In fact, businesses able to show that certain information is not readily accessible may succeed in shifting significant costs of production to their opponents, or in forcing withdrawal of their opponents' discovery requests.
How Should Companies Proceed with Compliance?
There are a number of fundamental steps that companies must take in order to be on track for compliance with new EDiscovery rules. Sometimes this can be completed using internal resources, other times an experienced ESI consultant should be retained to help provide the correct framework for compliance. The most fundamental of these is the creation of a “data map”, making it part of the ordinary course of business, before litigation is even on the horizon. Essentially, a data map is a complete catalog of the record’s created and held by a company. The data map should describe the company’s records by business unit and include a complete description of the types of electronic media that they are maintained on and the location of each form of information. Each business unit should include retention practices that they follow, especially if they are different from the company as a whole. This process will result in the business having an in-depth snapshot (which must be constantly updated) of the nature, type and location of all documents and the retention policies that exist for each classification.
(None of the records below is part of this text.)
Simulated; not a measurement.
{"material": "amorphous Zn₀.₉Al₀.₁O₁.₀₅ on 4H-SiC", "family": "amorphous insulators on GaN and silicon carbide", "design": {"channel": "4H-SiC", "host": "Zn", "guest": "Al", "share": 0.1, "nitrogen": 0}, "what": "one cell of amorphous Zn₀.₉Al₀.₁O₁.₀₅", "formula": "Al6Zn58O67", "method": "Quenched from the melt with the learned potential PET-MAD, which also gave the vibrations, and relaxed with its cell in r²SCAN (our DFT code). The gap with vibrations is from one snapshot, so its difference from the gap at rest is noisy. A gap is at Γ. It passes over one filled level for every 20 anions, and up to as many empty ones that are spread over fewer than ten atoms. The optical permittivity is from r²SCAN in VASP.", "check_against_measurements": {"summary": "Barriers for holes were compared with 18 photoemission values from three groups, mostly of simple oxides on GaN. A change of insulator within one group's values was 0.63 eV off, against 1.03 eV for predicting no change, but among the metal oxides alone it was hardly better than predicting no change. Barriers for electrons failed the same check (1.6 eV off, no better than no change), and oxynitrides, the interface's own dipole and the other properties are unchecked.", "properties": {"barrier for holes": {"bar": "missed, with an error in a change of 0.63 eV, where 0.5 was allowed and predicting no change gives 1.03", "least_change_taken_as_resolved": "0.65 eV"}}, "failed": {"barrier for electrons": "an error in a change of 1.63 eV, against a bar of 0.50 and 1.60 for predicting no change"}}, "known_limit": "Against 12 measured cases on GaN and SiC, ten of this method's conduction edges were within about 0.8 eV, as often high as low. MgO's was about 3 eV too low, and that of an oxide of Al and Ti 1.5 eV too high. So a change in the barrier for electrons between insulators was no better than predicting none.", "caveats": ["By our own rule, a cell is partly crystallised if its cations' strongest Bragg peak is over half a perfect crystal's. Glassy ones have 0.15 to 0.4 of it, and some lie between.", "The hybrid's gaps of these glasses can miss those of real films by about 2 eV either way. Silica's is 9.9 eV against a measured 8.9 (Afanas'ev and Stesmans, 2000), and MgO's barriers on GaN are 2.3 eV for holes and 0.1 for electrons, against a measured 1.2 and 2.8 (Supardan and colleagues, 2019)."], "quench_ps": 15.6, "partly_crystallised": false, "density_g_cm3": 5.095, "optical_permittivity_zz": 3.671, "gap_ev": {"r2scan": 1.499, "hse06": 2.725, "dielectric_dependent_pbe0": 3.667, "dielectric_dependent_pbe0_with_vibrations": 3.524}, "cations": {"Al": {"anions_around": 4.167, "median_bond_angstrom": 1.766}, "Zn": {"anions_around": 3.914, "median_bond_angstrom": 1.974}}, "largest_force_left_ev_angstrom": 0.027, "structure_from_learned_potential": {"lattice_angstrom": [[11.792, 0.0, 0.0], [0.0, 11.792, 0.0], [0.0, 0.0, 11.792]], "sites_fractional": [["Zn", 0.1556, 0.3195, 0.9281], ["O", 0.2245, 0.3103, 0.5512], ["O", 0.7885, 0.1234, 0.0558], ["Zn", 0.0253, 0.8841, 0.1794], ["Zn", 0.5042, 0.2418, 0.3685], ["Zn", 0.032, 0.1345, 0.7657], ["O", 0.3717, 0.5855, 0.894], ["O", 0.1587, 0.3318, 0.2773], ["Zn", 0.2425, 0.3857, 0.4031], ["O", 0.9236, 0.7811, 0.2822], ["Al", 0.3956, 0.6083, 0.3374], ["Zn", 0.4048, 0.0403, 0.4751], ["O", 0.9723, 0.7299, 0.6869], ["Al", 0.9906, 0.7056, 0.8301], ["Zn", 0.6308, 0.2087, 0.5799], ["O", 0.6132, 0.5545, 0.7877], ["Zn", 0.6055, 0.9203, 0.5948], ["Zn", 0.7805, 0.7208, 0.0111], ["O", 0.0157, 0.9035, 0.5109], ["Zn", 0.5975, 0.6581, 0.6709], ["Zn", 0.5558, 0.1681, 0.7875], ["Zn", 0.9146, 0.4827, 0.9498], ["O", 0.5596, 0.2029, 0.9502], ["Zn", 0.1098, 0.3761, 0.6601], ["O", 0.5322, 0.4583, 0.0232], ["O", 0.6393, 0.6056, 0.5237], ["Zn", 0.1384, 0.8146, 0.0028], ["O", 0.4251, 0.7278, 0.4223], ["O", 0.3124, 0.6261, 0.2169], ["O", 0.7381, 0.9669, 0.8685], ["O", 0.3298, 0.5164, 0.4422], ["O", 0.2677, 0.0923, 0.3983], ["O", 0.7722, 0.5026, 0.3133], ["O", 0.9312, 0.0054, 0.7578], ["O", 0.6244, 0.3648, 0.4895], ["Zn", 0.9215, 0.8801, 0.6466], ["O", 0.2069, 0.4163, 0.7951], ["Zn", 0.2941, 0.0567, 0.7603], ["Zn", 0.3469, 0.7832, 0.1614], ["Zn", 0.2139, 0.6085, 0.545], ["Zn", 0.8983, 0.9427, 0.9184], ["O", 0.5211, 0.5292, 0.3145], ["Al", 0.7903, 0.8488, 0.2685], ["Zn", 0.391, 0.2022, 0.944], ["O", 0.5218, 0.9509, 0.9688], ["O", 0.0541, 0.1904, 0.9295], ["O", 0.0287, 0.5427, 0.2696], ["O", 0.5546, 0.9677, 0.4445], ["O", 0.6261, 0.7345, 0.9525], ["Zn", 0.0041, 0.7559, 0.4304], ["O", 0.2985, 0.3177, 0.0194], ["Zn", 0.9239, 0.5095, 0.3931], ["Zn", 0.3843, 0.8074, 0.6513], ["O", 0.7785, 0.1316, 0.5551], ["Zn", 0.3696, 0.2761, 0.6251], ["Zn", 0.1459, 0.0778, 0.0213], ["O", 0.3067, 0.8235, 0.0067], ["O", 0.0914, 0.7358, 0.1374], ["Zn", 0.9589, 0.014, 0.3949], ["O", 0.0179, 0.1608, 0.4439], ["O", 0.6071, 0.0567, 0.6864], ["Zn", 0.5814, 0.413, 0.7311], ["O", 0.5039, 0.7899, 0.2007], ["O", 0.0405, 0.9497, 0.0164], ["Zn", 0.7251, 0.1782, 0.1864], ["O", 0.7633, 0.8663, 0.6001], ["O", 0.303, 0.6644, 0.6757], ["O", 0.0813, 0.5214, 0.591], ["Zn", 0.1561, 0.9469, 0.5714], ["Zn", 0.6568, 0.6132, 0.3368], ["O", 0.7529, 0.8424, 0.1259], ["O", 0.1627, 0.0825, 0.6663], ["Zn", 0.7718, 0.0375, 0.7094], ["Zn", 0.6148, 0.8606, 0.8415], ["O", 0.9032, 0.7761, 0.9211], ["Zn", 0.2875, 0.8194, 0.4089], ["O", 0.8913, 0.3483, 0.4242], ["Zn", 0.7629, 0.734, 0.5081], ["Zn", 0.7026, 0.0544, 0.4237], ["Zn", 0.9496, 0.655, 0.1701], ["Zn", 0.9075, 0.2341, 0.5457], ["Zn", 0.5918, 0.8397, 0.0818], ["Zn", 0.834, 0.3476, 0.759], ["O", 0.1344, 0.7079, 0.8757], ["O", 0.8173, 0.3498, 0.9266], ["O", 0.3912, 0.1934, 0.7664], ["O", 0.4702, 0.1898, 0.5186], ["Zn", 0.6582, 0.0649, 0.9732], ["O", 0.6798, 0.3416, 0.1549], ["O", 0.0759, 0.449, 0.0052], ["O", 0.2325, 0.1134, 0.1544], ["Al", 0.9531, 0.583, 0.6406], ["Zn", 0.5318, 0.4179, 0.1882], ["O", 0.8464, 0.5751, 0.0713], ["Zn", 0.5464, 0.597, 0.9304], ["Zn", 0.3697, 0.4576, 0.9921], ["Zn", 0.9096, 0.2305, 0.0174], ["O", 0.9009, 0.6384, 0.4984], ["Zn", 0.3392, 0.5142, 0.741], ["Zn", 0.7331, 0.4709, 0.5495], ["O", 0.162, 0.7096, 0.4219], ["Zn", 0.001, 0.2656, 0.3165], ["O", 0.8116, 0.983, 0.3295], ["O", 0.6729, 0.2856, 0.7298], ["O", 0.3133, 0.9131, 0.5484], ["O", 0.3432, 0.8932, 0.7958], ["O", 0.6607, 0.1899, 0.3312], ["O", 0.6965, 0.7694, 0.3568], ["O", 0.2815, 0.894, 0.2663], ["O", 0.5446, 0.8058, 0.6986], ["Zn", 0.1367, 0.5408, 0.8778], ["Al", 0.3761, 0.9362, 0.9384], ["Al", 0.2149, 0.0264, 0.2734], ["O", 0.8438, 0.4784, 0.6568], ["Zn", 0.4947, 0.4751, 0.4923], ["O", 0.4417, 0.4269, 0.6475], ["O", 0.0684, 0.0005, 0.2757], ["Zn", 0.0723, 0.4213, 0.1646], ["Zn", 0.5341, 0.8328, 0.3517], ["O", 0.9765, 0.2751, 0.693], ["O", 0.297, 0.0642, 0.9353], ["O", 0.9344, 0.314, 0.1671], ["O", 0.42, 0.3165, 0.2581], ["Zn", 0.2863, 0.2608, 0.1851], ["Zn", 0.7349, 0.3407, 0.3612], ["O", 0.9754, 0.5568, 0.8144], ["Zn", 0.1679, 0.1629, 0.508], ["Zn", 0.1597, 0.6476, 0.2635], ["Zn", 0.2977, 0.7302, 0.8459], ["Zn", 0.655, 0.3375, 0.9869], ["Zn", 0.8135, 0.439, 0.1641]]}, "structure_after_r2scan": {"lattice_angstrom": [[11.561, -0.179, -0.124], [-0.179, 11.982, 0.046], [-0.124, 0.046, 11.83]], "sites_fractional": [["Zn", 0.1497, 0.3186, 0.9258], ["O", 0.23, 0.314, 0.5438], ["O", 0.7846, 0.1271, 0.0643], ["Zn", 0.0319, 0.8819, 0.1831], ["Zn", 0.5069, 0.2531, 0.378], ["Zn", 0.0343, 0.133, 0.7623], ["O", 0.372, 0.5838, 0.8953], ["O", 0.1596, 0.3323, 0.2726], ["Zn", 0.2663, 0.3801, 0.3906], ["O", 0.9249, 0.7801, 0.2884], ["Al", 0.3983, 0.6129, 0.334], ["Zn", 0.4064, 0.0403, 0.479], ["O", 0.9743, 0.7256, 0.6819], ["Al", 0.9891, 0.7019, 0.8258], ["Zn", 0.6298, 0.2046, 0.5817], ["O", 0.6267, 0.5557, 0.799], ["Zn", 0.6064, 0.9161, 0.6014], ["Zn", 0.7807, 0.7191, 0.0091], ["O", 0.0151, 0.9025, 0.508], ["Zn", 0.6047, 0.6589, 0.6825], ["Zn", 0.5576, 0.1648, 0.7888], ["Zn", 0.9114, 0.4844, 0.9492], ["O", 0.5609, 0.2017, 0.9502], ["Zn", 0.1142, 0.3751, 0.6527], ["O", 0.5316, 0.4538, 0.0218], ["O", 0.6316, 0.6013, 0.5328], ["Zn", 0.1369, 0.8097, 0.0017], ["O", 0.4271, 0.7326, 0.4157], ["O", 0.312, 0.6396, 0.2157], ["O", 0.744, 0.9701, 0.8733], ["O", 0.3382, 0.5201, 0.4408], ["O", 0.2645, 0.0862, 0.4009], ["O", 0.7772, 0.5027, 0.312], ["O", 0.9351, 0.0004, 0.7524], ["O", 0.615, 0.3692, 0.4769], ["Zn", 0.9219, 0.8759, 0.645], ["O", 0.2062, 0.4158, 0.795], ["Zn", 0.2947, 0.0546, 0.7594], ["Zn", 0.3448, 0.7973, 0.1663], ["Zn", 0.2166, 0.605, 0.5422], ["Zn", 0.9042, 0.937, 0.915], ["O", 0.522, 0.5448, 0.2923], ["Al", 0.7917, 0.8469, 0.2707], ["Zn", 0.3899, 0.2, 0.943], ["O", 0.5243, 0.9527, 0.9621], ["O", 0.0507, 0.1863, 0.9298], ["O", 0.0287, 0.5422, 0.267], ["O", 0.5551, 0.9689, 0.4539], ["O", 0.6199, 0.7374, 0.9581], ["Zn", 0.0032, 0.7531, 0.4374], ["O", 0.2981, 0.3123, 0.0175], ["Zn", 0.9334, 0.5064, 0.3968], ["Zn", 0.3819, 0.8071, 0.6552], ["O", 0.7768, 0.1309, 0.5589], ["Zn", 0.3724, 0.2783, 0.6286], ["Zn", 0.1466, 0.0751, 0.0208], ["O", 0.3084, 0.8219, 0.0059], ["O", 0.0827, 0.7364, 0.136], ["Zn", 0.9592, 0.0134, 0.3922], ["O", 0.0155, 0.1609, 0.4413], ["O", 0.6069, 0.0512, 0.6934], ["Zn", 0.5946, 0.4164, 0.7411], ["O", 0.4963, 0.8555, 0.2013], ["O", 0.0443, 0.9437, 0.0134], ["Zn", 0.7189, 0.1799, 0.1906], ["O", 0.7605, 0.8541, 0.6014], ["O", 0.305, 0.6606, 0.6764], ["O", 0.0794, 0.5186, 0.5879], ["Zn", 0.1585, 0.9503, 0.569], ["Zn", 0.6659, 0.6124, 0.325], ["O", 0.7585, 0.8328, 0.1275], ["O", 0.1643, 0.0845, 0.6615], ["Zn", 0.7747, 0.0394, 0.7141], ["Zn", 0.6144, 0.8639, 0.8452], ["O", 0.8991, 0.7718, 0.9105], ["Zn", 0.2873, 0.8201, 0.4092], ["O", 0.8931, 0.3469, 0.4214], ["Zn", 0.7585, 0.7266, 0.5081], ["Zn", 0.7026, 0.0544, 0.4247], ["Zn", 0.9401, 0.6549, 0.1771], ["Zn", 0.9085, 0.2342, 0.5425], ["Zn", 0.5942, 0.843, 0.0828], ["Zn", 0.8379, 0.3428, 0.7579], ["O", 0.1347, 0.7037, 0.876], ["O", 0.8163, 0.3481, 0.9253], ["O", 0.3915, 0.1928, 0.7671], ["O", 0.4684, 0.1891, 0.5238], ["Zn", 0.6593, 0.0646, 0.9748], ["O", 0.6745, 0.3411, 0.1614], ["O", 0.0769, 0.4479, 0.0023], ["O", 0.2414, 0.1099, 0.1537], ["Al", 0.952, 0.5784, 0.6401], ["Zn", 0.5272, 0.4202, 0.1888], ["O", 0.8422, 0.5727, 0.0689], ["Zn", 0.5485, 0.5953, 0.9355], ["Zn", 0.3664, 0.4521, 0.985], ["Zn", 0.9087, 0.2306, 0.0186], ["O", 0.8962, 0.6317, 0.4984], ["Zn", 0.3431, 0.5146, 0.7416], ["Zn", 0.7315, 0.4707, 0.5406], ["O", 0.1609, 0.7063, 0.4242], ["Zn", 0.0015, 0.2659, 0.3143], ["O", 0.8056, 0.9794, 0.3307], ["O", 0.6716, 0.2841, 0.7253], ["O", 0.3149, 0.91, 0.5485], ["O", 0.3389, 0.8926, 0.7947], ["O", 0.6576, 0.1889, 0.3348], ["O", 0.6943, 0.766, 0.3555], ["O", 0.2536, 0.8896, 0.2666], ["O", 0.5445, 0.8008, 0.7052], ["Zn", 0.1369, 0.5387, 0.8741], ["Al", 0.3748, 0.9358, 0.9364], ["Al", 0.2092, 0.0281, 0.2729], ["O", 0.8418, 0.4704, 0.653], ["Zn", 0.4949, 0.4863, 0.5058], ["O", 0.4479, 0.4275, 0.6572], ["O", 0.0574, 0.0142, 0.2633], ["Zn", 0.0737, 0.4253, 0.1629], ["Zn", 0.5387, 0.8397, 0.3548], ["O", 0.9792, 0.2727, 0.6924], ["O", 0.296, 0.0604, 0.933], ["O", 0.9324, 0.3159, 0.1657], ["O", 0.4086, 0.3272, 0.2743], ["Zn", 0.2833, 0.2597, 0.1827], ["Zn", 0.7337, 0.3418, 0.3567], ["O", 0.9716, 0.5551, 0.8109], ["Zn", 0.1703, 0.1669, 0.5049], ["Zn", 0.1576, 0.6546, 0.2632], ["Zn", 0.3008, 0.7279, 0.8495], ["Zn", 0.6543, 0.3362, 0.9914], ["Zn", 0.8151, 0.4381, 0.1644]]}, "run_times": ["r²SCAN and HSE06 on the channel's crystal in our DFT code (8 atoms): 8 s on 16 vCPUs (Intel Xeon).", "melt, quench and vibrations of the glass with PET-MAD, 6 runs (131 atoms): 2,830 to 7,394 s each on 4 vCPUs (AMD EPYC).", "r²SCAN relaxation of the glass in our DFT code, 6 runs (131 atoms): 247 to 919 s each on 16 vCPUs (AMD EPYC).", "levels of the glass in our DFT code, once with HSE06 and twice with dielectric-dependent PBE0, 6 runs (131 atoms): 426 to 666 s each on 16 vCPUs (AMD EPYC).", "melt and quench of the insulator on the channel with PET-MAD, 10 runs (309 atoms): 797 to 2,002 s each on 16 vCPUs (AMD EPYC, Intel Xeon).", "r²SCAN relaxation of the stack in our DFT code, 10 runs (405 atoms): 226 to 1,114 s each on 16 vCPUs (AMD EPYC, Intel Xeon)."]}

"Pt 1.340 6.967 33.458", "Pt -1.358 3.436 34.816", "Pt -1.054 5.900 30.599", "Pt -0.792 8.188 31.852", "Pt -3.507 4.599 33.270", "Pt -3.157 6.874 34.774", "Pt -2.969 9.172 30.649", "Pt -5.590 5.675 31.820", "Pt 0.770 2.217 33.299", "Pt 1.082 4.576 34.787", "Pt -3.437 4.578 36.255", "Pt -3.096 6.890 37.660", "Pt -2.756 9.189 39.078", "Pt -5.455 5.682 40.534", "Pt 0.959 2.185 41.969", "Pt 1.289 4.491 43.411", "Pt 1.612 6.800 44.847", "Pt -1.123 3.316 46.278", "Pt 0.818 2.222 36.168", "Pt 1.168 4.531 37.636", "Pt 1.504 6.843 39.101", "Pt -1.197 3.355 40.538", "Pt -0.865 5.667 41.958", "Pt -0.530 7.973 43.405", "Pt -3.250 4.477 44.847", "Pt -2.946 6.800 46.278", "Pt -0.998 5.735 36.238", "Pt -0.666 8.052 37.678", "Pt -3.362 4.549 39.115", "Pt -3.028 6.860 40.534", "Pt -2.688 9.154 41.969", "Pt -5.395 5.651 43.410", "Pt 1.004 2.154 44.847", "Pt 1.308 4.477 46.278", "Pt -2.832 9.213 36.178", "Pt -5.523 5.713 37.655", "Pt 0.890 2.211 39.080", "Pt 1.232 4.509 40.524", "Pt 1.570 6.819 41.964", "Pt -1.141 3.329 43.403", "Pt -0.819 5.638 44.847", "Pt -0.515 7.962 46.278", "Pt 1.423 6.902 36.268", "Pt -1.265 3.389 37.688", "Pt -0.930 5.702 39.087", "Pt -0.593 8.005 40.533", "Pt -3.295 4.508 41.966", "Pt -2.964 6.816 43.409", "Pt -2.642 9.123 44.847", "Pt -5.377 5.639 46.278", "H 0.018 8.737 29.381"]}, "notes_on_the_results": {"warnings": ["In r²SCAN the fit leaves Pt under a mean pressure of 3.7 GPa, which can move a misfitting dopant's energy there by tenths of an eV from a relaxed film's.", "In r²SCAN the segregation energy from β-Ga₂O₃ changes by +0.30 eV at the lower density, so the main value isn't a lone dopant's."]}, "run_times": ["r²SCAN relaxation in our DFT code, 47 runs (179 to 180 atoms): 383 to 2,010 s each on 16 vCPUs (AMD EPYC).", "search of the dopant's sites with the learned potential PET-MAD (179 atoms): 689 s on 16 vCPUs (Intel Xeon).", "r²SCAN single point in our DFT code, 23 runs (1 to 180 atoms): 18 to 1,070 s each on 16 vCPUs (AMD EPYC).", "r²SCAN relaxation in our DFT code, 8 runs (180 to 359 atoms): 538 to 3,062 s each on 32 vCPUs (AMD EPYC).", "HSE06 single point in our DFT code, 5 runs (179 to 180 atoms): 630 to 792 s each on 60 vCPUs (AMD EPYC, Intel Xeon).", "HSE06 single point in our DFT code, 5 runs (179 to 180 atoms): 269 to 398 s each on 32 vCPUs (AMD EPYC).", "r²SCAN single point in our DFT code, 4 runs (358 to 359 atoms): 697 to 978 s each on 32 vCPUs (AMD EPYC).", "r²SCAN band edges of a bulk crystal in our DFT code, 2 runs (10 atoms): 10 to 37 s each on 16 vCPUs (AMD EPYC).", "HSE06 band edges of a bulk crystal in our DFT code (10 atoms): 34 s on 16 vCPUs (AMD EPYC)."]}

0.7764], ["O", 0.669, 0.8491, 0.9597], ["Hf", 0.0143, 0.3468, 0.6617], ["O", 0.2563, 0.131, 0.804], ["Hf", 0.6057, 0.2555, 0.8735], ["O", 0.3265, 0.1673, 0.6947], ["O", 0.9577, 0.9994, 0.6358], ["Sm", 0.7765, 0.0722, 0.8802], ["Hf", 0.3477, 0.8939, 0.8719], ["O", 0.6447, 0.2853, 0.6421], ["Hf", 0.8172, 0.8441, 0.9373], ["O", 0.8261, 0.2262, 0.7963], ["Hf", 0.903, 0.8011, 0.7713], ["O", 0.6886, 0.3334, 0.9587], ["O", 0.2093, 0.2824, 0.9139], ["Hf", 0.8206, 0.84, 0.6579], ["O", 0.8692, 0.8752, 0.8079], ["O", 0.8792, 0.1659, 0.7382], ["O", 0.176, 0.4996, 0.9145], ["O", 0.2348, 0.6859, 0.7469], ["Hf", 0.9269, 0.0701, 0.7087], ["O", 0.9432, 0.9403, 0.743], ["O", 0.5938, 0.2297, 0.7712], ["O", 0.4335, 0.0111, 0.8235], ["Hf", 0.66, 0.7729, 0.8141], ["Hf", 0.1955, 0.6987, 0.6664], ["O", 0.3809, 0.7484, 0.8523], ["Hf", 0.3662, 0.0422, 0.6634], ["O", 0.5169, 0.025, 0.9613], ["O", 0.716, 0.457, 0.7304], ["O", 0.3127, 0.1664, 0.6394], ["O", 0.0832, 0.8214, 0.7898], ["O", 0.6958, 0.2118, 0.9093], ["Hf", 0.6867, 0.1579, 0.666], ["O", 0.3625, 0.7032, 0.6895], ["O", 0.447, 0.3399, 0.7452], ["Sm", 0.7204, 0.5338, 0.9155], ["O", 0.8686, 0.1853, 0.961], ["Hf", 0.3246, 0.4742, 0.9382], ["O", 0.4498, 0.4768, 0.6416], ["O", 0.5539, 0.8982, 0.8926], ["O", 0.6905, 0.8777, 0.8496], ["O", 0.308, 0.6349, 0.9609], ["Sm", 0.471, 0.8326, 0.9362], ["Hf", 0.267, 0.5511, 0.7213], ["Sm", 0.2736, 0.1397, 0.8891], ["O", 0.1656, 0.3338, 0.6385], ["O", 0.2755, 0.886, 0.6906], ["O", 0.0708, 0.181, 0.783], ["O", 0.4463, 0.2584, 0.8553], ["Hf", 0.9862, 0.293, 0.7679], ["O", 0.1603, 0.7898, 0.9608], ["Hf", 0.5108, 0.178, 0.938], ["O", 0.9157, 0.0115, 0.91], ["Sm", 0.8907, 0.3914, 0.8331], ["O", 0.0062, 0.478, 0.964], ["O", 0.3297, 0.6702, 0.6373], ["Sm", 0.0992, 0.8762, 0.7152], ["Hf", 0.1246, 0.6369, 0.9338], ["O", 0.2593, 0.7423, 0.7997], ["O", 0.0444, 0.5184, 0.6396], ["O", 0.6267, 0.9168, 0.7908], ["Hf", 0.2866, 0.2982, 0.6677], ["O", 0.4874, 0.4925, 0.9603], ["O", 0.5862, 0.6071, 0.8434], ["Hf", 0.0684, 0.6293, 0.7752], ["O", 0.8317, 0.6909, 0.6391], ["O", 0.9902, 0.0011, 0.9617], ["Hf", 0.8601, 0.3382, 0.9359], ["O", 0.5227, 0.3275, 0.9095], ["O", 0.1098, 0.5024, 0.6928], ["Hf", 0.4771, 0.6548, 0.6621], ["O", 0.0145, 0.6703, 0.6891], ["O", 0.4617, 0.6685, 0.7415], ["O", 0.9634, 0.6862, 0.7445], ["O", 0.2699, 0.7821, 0.9072], ["O", 0.2065, 0.3901, 0.7502], ["O", 0.6348, 0.8044, 0.6371], ["O", 0.2025, 0.9413, 0.8642], ["Hf", 0.2869, 0.9728, 0.793], ["O", 0.6516, 0.7085, 0.6867], ["O", 0.7233, 0.728, 0.9032], ["O", 0.2074, 0.2451, 0.8579]]}, "definitions": "The barrier for holes is the channel's valence edge less the insulator's, and that for electrons is the insulator's conduction edge less the channel's. By our own rule, the glass's valence edge passes over one filled level for every 20 anions, which in oxides usually puts it 0.2 to 0.7 eV under the highest, and with nitrogen can put it further. Its conduction edge passes over up to as many empty levels that are spread over fewer than ten atoms.", "run_times": ["r²SCAN and HSE06 on the channel's crystal in our DFT code (4 atoms): 11 s on 16 vCPUs (Intel Xeon).", "melt, quench and vibrations of the glass with PET-MAD, 6 runs (87 atoms): 969 to 1,688 s each on 4 vCPUs (AMD EPYC, Intel Xeon).", "r²SCAN relaxation of the glass in our DFT code, 6 runs (87 atoms): 124 to 703 s each on 16 vCPUs (AMD EPYC, Intel Xeon).", "levels of the glass in our DFT code, once with HSE06 and twice with dielectric-dependent PBE0, 6 runs (87 atoms): 295 to 538 s each on 16 vCPUs (AMD EPYC, Intel Xeon).", "melt and quench of the insulator on the channel with PET-MAD, 10 runs (293 atoms): 997 to 1,511 s each on 16 vCPUs (AMD EPYC, Intel Xeon).", "r²SCAN relaxation of the stack in our DFT code, 10 runs (383 atoms): 609 to 1,025 s each on 16 vCPUs (AMD EPYC, Intel Xeon)."]}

This is the base information needed to quickly respond to requests for information from external resources and provide the basis for educating outside counsel on potential document production issues.
Due to the increased scrutiny of recordkeeping practices during litigation, a company also needs a written record retentions plan which utilizes the data map information as the first step. The data map allows the business group to review the different data populations and develop a practical rationale for determining which records to maintain and for how long the records need to be kept. The Sedona Conference on Best Practices recognizes that no single document retention policy can meet all the different needs of an organization. These determinations are guided by understanding whether there are business, legal or regulatory requirements that impact certain records. Based on this determination, a rational basis for keeping or destroying categories of records can be made and perhaps more importantly, be defended if needed.
The detailed information in a data map can include facts that outside counsel can use to convince their opposition – or the court – that certain forms of ESI are too difficult or costly to access. Indeed, recent case law makes it clear that courts will require specific and factually detailed support for any finding that ESI is not readily accessible and that either the business should not be required to produce it or the opposition should shoulder the cost of its production.
Given the volume of data and the speed with which companies are required to comply with requests by parties and fulfill compliance regulations, it is never to early to start preparing for litigation. The challenges of responding to requests has shifted from solely the ultimate results of the discovery to include the speed at which you can respond to these requests. Data mapping is key to this process.
Charting a data map can be a challenge for some companies considering much of their data is scattered about due to the explosion of electronically stored information in recent years. Nevertheless, like anything else pertaining to email retention and eDiscovery processes, it must be addressed in an efficient manner. Below is a summary of six key steps for companies to follow when creating a data map of their electronically stored information
1) Create a multi-disciplinary team
Data mapping starts with first identifying the ultimate needs of the different players, how the information will be used. Schedule a meeting to obtain input and buy-in from legal, IT, compliance, records management, finance and executive management. This will allow the group to create document retention policy(s) that will cover all relevant business units.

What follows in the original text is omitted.